Disassemble XML into smaller, manageable files and reassemble on demand.

License

Notifications You must be signed in to change notification settings

mcarvin8/xml-disassembler-rust

xml-disassembler

Crates.io Docs.rs CI codecov

Disassemble large XML files into smaller files and reassemble the original XML. Preserves the XML declaration, root namespace, and element order so that a full round-trip (disassemble → reassemble) reproduces the original file contents.

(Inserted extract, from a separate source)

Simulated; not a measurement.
{"formula": "Ca8ZnSn2", "space_group": "C2/m", "property": "Bader charges", "method": {"name": "r²SCAN, with Bader's analysis of the density", "program": "our DFT code", "known_error": "In our tests on over 100 crystals, our DFT code's and VASP's mean charges of an element differed by 0.01 e in the median, and by about 0.3 e at most, in perchlorates, where our DFT code's match a calculation with all the electrons."}, "notes": ["Sites are numbered by element in the order of the structure's list, and are given only where an element's atoms differ by 0.05 e or more.", "A Bader charge is not an oxidation state: in a salt it's usually smaller, and in an alloy it also counts how the atoms share the space.", "Our own script averages the atoms' charges, and gives any maximum of the density on a bond between two like atoms of a non-metal or metalloid to those atoms.", "Electrons between the atoms, as in an electride, count as an atom's unless the density has a maximum there.", "The values leave out spin–orbit coupling.", "The remaining notes are on the crystal's structure and ground state.", "r²SCAN can give a metal moments that are too large, or that the real one lacks, and can choose the wrong order."], "caution": "The crystal's structure or ground state is in some doubt; see the notes after the results.", "values": {"mean_charges_e": {"Ca": 1.14, "Zn": -3.45, "Sn": -2.82}, "charges_of_unlike_sites_e": {"Ca1": 1.01, "Ca2": 1.23, "Ca3": 1.19, "Ca4": 1.13}, "mean_basin_volumes_Å3": {"Ca": 20.2, "Zn": 69.6, "Sn": 63.7}}, "structure": {"cell": {"a": 19.348, "b": 5.286, "c": 7.322, "beta": 106.78}, "sites": [["Ca", "4i", 0.0942, 0, 0.4378], ["Ca", "4i", 0.1559, 0, 0.9535], ["Ca", "4i", 0.2927, 0, 0.7035], ["Ca", "4i", 0.4728, 0, 0.2099], ["Zn", "2a", 0, 0, 0], ["Sn", "4i", 0.3124, 0, 0.2864]], "relaxed_in": "r²SCAN", "starting_structure": "a calculated one from the Alexandria database"}, "ground_state": {"method": "r²SCAN", "program": "our DFT code", "energy_above_hull_meV_per_atom": 42, "magnetic_order": "ferromagnetic", "kind_of_order_is_decided_in_this_method": false}, "notes_on_the_results": {"notes": ["The remaining notes are on the crystal's structure and ground state.", "The magnetic order is undecided, since the lowest states are too close to rank with confidence."]}, "run_times": {"this_property": ["Our DFT code, r²SCAN single point with Bader charges, 2 runs (11 atoms, 288 k-points, spin-polarised): 73 to 95 s each on 16 vCPUs (AMD EPYC)."]}}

Note: This crate is now the primary implementation of the xml-disassembler. The original TypeScript project has been refactored into a Node.js wrapper that executes this Rust crate via Neon.


Table of contents


Quick start

# Disassemble: one XML → many small files
xml-disassembler disassemble path/to/YourFile.permissionset-meta.xml \
  --unique-id-elements "application,apexClass,name,flow,object,recordType,tab,field" \
  --format json \
  --strategy unique-id

# Reassemble: many small files → one XML
xml-disassembler reassemble path/to/YourFile permissionset-meta.xml

Features

  • Disassemble – Split a single XML file (or directory of XML files) into many smaller files, grouped by structure.
  • Reassemble – Merge disassembled files back into the original XML. Uses the XML declaration and root attributes from the disassembled files, with sensible defaults when missing.
  • Multiple formats – Output (and reassemble from) XML, JSON, JSON5, or YAML.
  • Strategiesunique-id (one file per nested element) or grouped-by-tag (one file per tag).
  • Ignore rules – Exclude paths via a .xmldisassemblerignore file (same style as .gitignore).
  • Round-trip safe – Disassembled output includes the original XML declaration and xmlns on the root; reassembly preserves order and content so the result matches the source.
  • Library API – Use DisassembleXmlFileHandler, ReassembleXmlFileHandler, parse_xml, and build_xml_string from your own Rust code.

Installation

From crates.io

  1. Install the Rust toolchain (rust-lang.org/tools/install).
  2. Run:
    cargo install xml-disassembler

From source

git clone https://github.com/mcarvin8/xml-disassembler-rust.git
cd xml-disassembler-rust
cargo build --release

The binary will be at target/release/xml-disassembler (or xml-disassembler.exe on Windows).

Usage

CLI

# Disassemble an XML file or directory (output written alongside the source)
xml-disassembler disassemble <path> [options]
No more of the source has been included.